An important traditional aspect of their culture involves “saving face,” which from what I can tell is basically behaving in a way that does not dishonor oneself or other people.
That’s the first category. So what do I want to find out? I could simply say I want to determine major cultural differences, but what would they be? In a globalized world, I suspect it’s not always easy to distinguish between a traditional difference between one’s own nation and one’s host country, and a difference which has emerged by means of products, information, and people arriving from foreign shores. Distinguishing between one’s own traditional past and that of the modernized world is a task all by itself, having first to wade through the misinformation about the past, and then having to wade through misinformation which seeks to convert the already misinformed to other idealized, imagined, or excessively critical interpretations of the past. If Taiwan is mostly ‘Westernized,’ then in what ways have the traditions and innate psychologies of the people made them resistant to be exactly like us? (I have argued many times that protecting “culture” without protecting the unique people who live in it is pointless, since I’m operating from the premise that people develop social constructs based on their instincts, and not the other way around, so that culture serves above all to protect a people’s self determination and physical existence….but I guess arguing never really works, and so the only thing left to do is prove it).
I intend to learn more about East religious and philosophical traditions. I want to learn Mandarin, and at least get a taste for the other languages on the island. I want to attempt to empathize with a group of people who have a different way of seeing. Obviously I will want to explore my new geographical area too.
But I also think I’m getting to the point, and possibly the age, where this whole idea of “I want to experience_________” isn’t enough. Sure, I haven’t been there yet, but I also haven’t been to Texas. Getting a new perspective should be my assumed default mode, even if I’m stuck in traffic or standing in line someplace. Lots of people have now told me “You’re going to love it” and “it’s going to be the best year of your life,” and I appreciate it and hope they’re right. There’s also the assumption (and it occasionally comes across as patronizing, though it’s certainly never intended this way) that I’m going to simply come back and fasten the chains right back on my ankles.
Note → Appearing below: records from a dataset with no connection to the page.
First-principles data

* TiCoRbS3 (P21/m, #11): HSE06 hybrid DFT calculated least direct gap 1.00 eV
* Ba3Sb2O (Cmcm): r2SCAN+rVV10 calculated least direct gap 0.74 eV, calculated band gap with spin-orbit coupling 0.23 eV
* CrHgO4 (P21/c, #14): HSE06 hybrid DFT calculated least direct gap 3.00 eV, calculated band gap with spin-orbit coupling 2.94 eV, calculated least direct gap with spin-orbit coupling 2.94 eV
* Na3Cs2Cl5 (Immm, #71): HSE06 hybrid DFT calculated least direct gap 5.78 eV, calculated band gap with spin-orbit coupling 5.75 eV
* Sn3Ca2O8 (C2/m, #12): HSE06 hybrid DFT calculated least direct gap 4.60 eV, calculated band gap with spin-orbit coupling 4.33 eV, calculated least direct gap with spin-orbit coupling 4.61 eV
* Ba2CdUS5 (Cmc21): HSE06 hybrid DFT calculated least direct gap 2.18 eV
* Li2ZrGeS4 (P2/m): HSE06 hybrid DFT calculated least direct gap 0.70 eV, calculated band gap with spin-orbit coupling 0.48 eV, calculated least direct gap with spin-orbit coupling 0.70 eV
* Si5H8Cl4 (I-4, #82): r2SCAN+rVV10 calculated least direct gap 4.01 eV
* BiRb5O4F2 (Amm2, #38): HSE06 hybrid DFT calculated least direct gap 3.72 eV, calculated band gap with spin-orbit coupling 3.74 eV, calculated least direct gap with spin-orbit coupling 3.74 eV
* BaPb2C2O6F2 (R-3m, #166): HSE06 hybrid DFT calculated least direct gap 5.45 eV, calculated band gap with spin-orbit coupling 5.04 eV, calculated least direct gap with spin-orbit coupling 5.06 eV
* α-HfNBr: HSE06 hybrid DFT calculated least direct gap 3.23 eV, calculated band gap with spin-orbit coupling 3.25 eV, calculated least direct gap with spin-orbit coupling 3.25 eV
* UCu2Ba2Te5 (C2/m, #12): HSE06 hybrid DFT calculated least direct gap 1.17 eV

I intend to find different chains, really, or perhaps find other wanderers and we’ll invent them ourselves. Ironically they’ll have to be thicker chains than before, since I don’t trust myself to act rationally in my own interest for the rest of my life without something other than myself to worship.
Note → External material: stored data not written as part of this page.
Computed values

| crystal | case | theory | remark | result |
|---|---|---|---|---|
| a 5-layer stack of WSe2 in AbA CaC AbA CaC AbA stacking | sites lettered from the bottom, anions in capitals | rev-vdW-DF2 | not checked against measurements | lattice const. (fixed to the 1L value) 3.299 Å; Eb per interface 22.47 meV/Å^2; potential step (top vacuum minus bottom vacuum) 0.0 mV; OOP 2D polarization (positive when pointing up) 0.000 pC/m |
| 4-layer stack of BN in Ab Bc Cb Ba stacking | sites lettered from the bottom, anions in capitals | LDA | not checked against measurements | lattice const. (fixed to the 1L value) 2.489 Å; potential step (top vacuum minus bottom vacuum) 301.6 mV; OOP 2D polarization (positive when pointing up) 2.670 pC/m |
| few-layer WS2 (N = 4, stacking order AbA BcB CbC BaB) | sites lettered from the bottom, anions in capitals | rev-vdW-DF2 | not checked against measurements | lattice const. (fixed to the 1L value) 3.170 Å; Eb per interface 22.61 meV/Å^2; potential step (top vacuum minus bottom vacuum) -122.2 mV; OOP 2D polarization (positive when pointing up) -1.082 pC/m |
| 5-layer stack of MoS2 in AbA BcB AbA BcB CbC stacking | sites lettered from the bottom, anions in capitals | LDA | not checked against measurements | lattice const. (fixed to the 1L value) 3.120 Å; potential step (top vacuum minus bottom vacuum) -83.8 mV; OOP 2D polarization (positive when pointing up) -0.742 pC/m |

“Marathe had settled back on his bottom in the chair. ‘Your U.S.A. word for fanatic, “fanatic,” do they teach you it comes from
the Latin for “temple”? It is meaning, literally, “worshipper at the temple.”
‘Oh Jesus now here we go again,’ Steeply said.
‘As, if you will give the permission, does this love you speak of, M. Tine’s grand love. It means only the attachment. Tine is
attached, fanatically. Our attachments are our temple, what we worship, no? What we give ourselves to, what we invest with
Steeply made motions of weary familiarity. ‘Herrrrrre we go.’
Marathe ignored this. ‘Are we not all of us fanatics? I say only what you of the U.S.A. only pretend you do not know.
Attachments are of great seriousness. Choose your attachments carefully. Choose your temple of fanaticism with great care. What
you wish to sing of as tragic love is an attachment not carefully chosen. Die for one person? This is a craziness. Persons change,
leave, die, become ill. They leave, lie, go mad, have sickness, betray you, die. Your nation outlives you. A cause outlives you.’